I am currently working hard on implementing my own library for English language processing. The real challenge is to go through all abundance of theoretical material and get the quantum of understading how to put it all on rails of production.
I have made some progress so far. I implemented end-of-sentence detector and Early parser. But the fact is unless I include in my terminal dictionary the specific word the parser can not recognize it and build chart.

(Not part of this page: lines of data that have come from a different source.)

DFT results

Within BEEF-vdW, Co3NiCu8 (P-3m1) is found to have an average DOS within approximately ±0.4 eV of the Fermi level of 0.789 states/eV per atom, a spin polarization around the Fermi energy of -54.35 % and a largest local magnetic moment (spin contribution) of 1.641 Bohr magnetons.
Within rev-vdW-DF2, ordered ZrS0.5SeTe0.5 (P3m1) is found to have a mean atomic volume of 26.5 Å^3/atom.
K3PbSe3 (C2/m) was studied in WC, where its effective mass of electrons equals 0.30 mₑ.
RbAgSe (P6_3/mmc) was studied in SCAN, where its formation energy equals -0.79 eV per atom.
BiTlF6 (R-3) was studied in HSE06, where its theoretical band-gap energy equals 3.47 eV.
Within HSE06, ordered Al0.5Ga0.5SiO3 (P31m) is found to have a theoretical band-gap energy of 5.63 eV.
Within PBEsol, Li3Tl (Fm-3m) (+1% biaxial strain in the (111) plane, other dimensions held) (remark: without LO-TO splitting) is found to have a maximum zone-center phonon frequency (no LO-TO splitting) of 348 1/cm.
TiSiC2 (P-4m2) was studied in LDA, where its formation energy equals -0.01 eV per atom.
YAu4Sn (P6/mmm) was studied in PET-OMat-S (machine-learned potential), where its polycrystalline shear modulus in the Voigt-Reuss-Hill approximation equals 13.63 GPa, its VRH Young's modulus equals 38.85 GPa, its elastic stiffness coefficient c11 equals 134.1 GPa, its elastic stiffness coefficient c12 equals 115.2 GPa, its elastic stiffness coefficient c13 equals 54.92 GPa and its elastic stiffness coefficient c33 equals 102.4 GPa.
Within HSE06, ZrPt2S2Te4 (P3m1) (under 1 GPa) is found to have a theoretical band-gap energy of 0.00 eV.
Be2Br3Cl (P1) was studied in SevenNet-l3i5+D3(BJ) (machine-learned potential), where its highest phonon frequency at q = 0 for the cell used in the calculation equals 621.1 1/cm.
Within PBEsol, ordered In0.5Ga0.25Al0.25Sb (I-4) is found to have a K0 of 48 GPa.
DFT results

1. (010)-oriented monoclinic Zn₂Ca₃Si₄ surface (space group C2/m, no. 12), thickness t = 8.2 Å: DFT-LDA average DOS within approximately ±0.2 eV of the Fermi level 0.398 states/eV per atom
2. orthorhombic neptunium: HSE average DOS within approximately ±0.2 eV of the Fermi level 1.151 states/eV per atom
3. (11-20)-oriented rhombohedral ZnCo₃ surface (space group R-3m, no. 166), thickness t = 7.5 Å: HSE average DOS within approximately ±0.2 eV of the Fermi level 0.181 states/eV per atom, electron spin polarization in an energy window around EF 13.89 %, largest local spin magnetic moment μ_spin 2.205 μ_B
4. hexagonal Ag₃Au₂Y₃ (space group P-62m, no. 189): TM average DOS within approximately ±0.2 eV of the Fermi level 0.623 states/eV per atom
5. AuPtTi, (001) surface slab, approximately 8 Å thick, indexed in the ordered unit cell, with Zn on the outermost Au sites: DFT-LDA average DOS within approximately ±0.2 eV of the Fermi level 0.691 states/eV per atom
6. Al₃PdIr₂Zr₃, (10-10) surface slab, approximately 12 Å thick, indexed in the unit cell of the ordered structure: DFT-LDA average DOS within approximately ±0.2 eV of the Fermi level 0.685 states/eV per atom
7. (11-20)-oriented trigonal Cu₂YCaGe₂ surface (space group P-3m1, no. 164), thickness t = 4.2 Å: r²SCAN average DOS within approximately ±0.2 eV of the Fermi level 0.530 states/eV per atom
8. (100)-oriented tetragonal Fe₂USi₂ surface (space group I4/mmm, no. 139), thickness t = 3.9 Å: PBEsol+SOC average DOS within approximately ±0.2 eV of the Fermi level 0.885 states/eV per atom, largest local spin magnetic moment μ_spin 0.000 μ_B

Within r2SCAN+rVV10 with HSE06 band edges, monolayer In2Se3-tet stacked on monolayer arsenene is found to have an electron barrier from the lower sheet into the upper of -0.397 eV.
In2Se3-oct on GeI2 was studied in r2SCAN+rVV10 with HSE06 band edges, where its electron barrier from the lower sheet into the upper equals -1.732 eV.
In2Se3-tet on SiH was studied in r2SCAN+rVV10 with HSE06 band edges, where its electron barrier from the lower sheet into the upper equals -1.357 eV.
monolayer GaSe stacked on monolayer CdPSe3 was studied in r2SCAN+rVV10 with HSE06 band edges, where its electron barrier from the lower sheet into the upper equals 0.498 eV.
monolayer WSeS stacked on monolayer Mo0.75W0.25S2 was studied in r2SCAN+rVV10 with HSE06 band edges, where its electron barrier from the lower sheet into the upper equals 0.077 eV.
WSeS on HfSSe was studied in r2SCAN+rVV10 with HSE06 band edges, where its electron barrier from the lower sheet into the upper equals 0.784 eV.
monolayer MoSSe stacked on monolayer WTe2 was studied in r2SCAN+rVV10 with HSE06 band edges, where its electron barrier from the lower sheet into the upper equals -0.053 eV.
monolayer SnS stacked on monolayer Cu2WS4 was studied in r2SCAN+rVV10 with HSE06 band edges, where its electron barrier from the lower sheet into the upper equals 0.783 eV.
monolayer WSeTe stacked on monolayer Mo0.5W0.5Se2 was studied in r2SCAN+rVV10 with HSE06 band edges, where its electron barrier from the lower sheet into the upper equals 0.452 eV.
monolayer Mo0.25W0.75Te2 stacked on monolayer PtSTe was studied in r2SCAN+rVV10 with HSE06 band edges, where its electron barrier from the lower sheet into the upper equals 0.078 eV.
Within r2SCAN+rVV10 with HSE06 band edges, PdS2 on HfSSe is found to have an electron barrier from the lower sheet into the upper of 0.772 eV.
Within r2SCAN+rVV10 with HSE06 band edges, SnSe2 on MgAl2S4 is found to have an electron barrier from the lower sheet into the upper of -2.126 eV.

BaSn2O3 (space group C2/c, No. 15), (110) facet, 15.0 Å film; HISS+SOC; valence band maximum below the vacuum level 4.87 eV
Mn4AlC2As (space group P-6m2), (11-20) surface, 4.4 Å film; MACE-MPA-0 (machine-learned potential); surface energy 1.81 J/m2
EuZn2Sb2 (space group P-3m1, No. 164), point defect Cu_Zn, under -2% of biaxial strain in the (0001) plane (on the ordered crystal's own axes), 1 in 12; DFT (PBEsol); DOS within ~0.4 eV of E_F 1.425 states/eV per atom; DOS spin polarization near E_F 95.51 %; total spin magnetic moment of the cell 41.13 μ_B; maximum atom-resolved spin moment 6.761 μ_B
SrRu2O6 (space group P-31m, No. 162); MACE-MPA-0+D3(BJ) (machine-learned potential); E_form -1.60 eV atom⁻¹
Y3Ni2Si2 (space group Immm, No. 71), (010) facet, 4.1 Å film; optPBE-vdW; WF 3.46 eV
ilmenite-type ZnTiO3, point defect Ge_Ti, 1 in 8; HSE06 hybrid DFT; ΔE_sub 4.76 eV
W2Mo2RuRhCo10 (space group Imm2, No. 44); DFT (PBEsol); mean atomic volume 11.6 Å³ per atom
Mg2SnZnO4 (space group Pmm2, No. 25), point defect Au_Zn, 1 in 4; HSE06+D3(BJ); theoretical maximum bandgap in the neighbourhood of the Fermi energy 0.651 eV; theoretical occupied-unoccupied gap 0.441 eV; total spin magnetic moment of the cell 1 μ_B; maximum atom-resolved spin moment 0.128 μ_B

To be more explicit please review the following example of my CFGrammar:
Production[] ppTerminals = { new Production(new Word[] { new Terminal("Preposition"), new NonTerminal("NP") })};
AddProduction(ppTerminal, "PP"); // Add production
...
DictionaryBuilder(Prepositions.SingleWord, "Preposition"); //Where
Prepositions.SingleWord is a hard-coded list of possible prepositions.
As a result if Earley parser comes across, let's say, unknown two-word PP like "up to" it will fail to recognize it and build chart.
So I think I need something else prior to syntax parser that will handles my sentences and then forward relevant data to parser. The main idea is that the dictionary was built up dynamically at the stage of POS tagging, then Earley parser can recognize a word.
I implemented tokenizer and lexer. As an output I have got S-Expression tree like:
(sentence
(word BOND)
(word TRADING)
(word REVENUES)
(word AT)
(word GOLDMAN)
(word SACHS)
(word SLID)
(value 40%)
...
(word AND)
(word CURRENCIES)
(word WAS)
(currency $1.16BN)
...
)
But I'm familiar with Hidden Markov Model and such algorithms like the Viterbi algorithm for finding the most likely state sequence and the Baum-Welch algorithm for parameter estimation.
Could you please give me just a piece of advice how to link together Earley parser and POS tagging based on HMM. Or, propabably, I am going a wrong direction so then please point out where I run wrong. Now I am a bit confused. Thank you!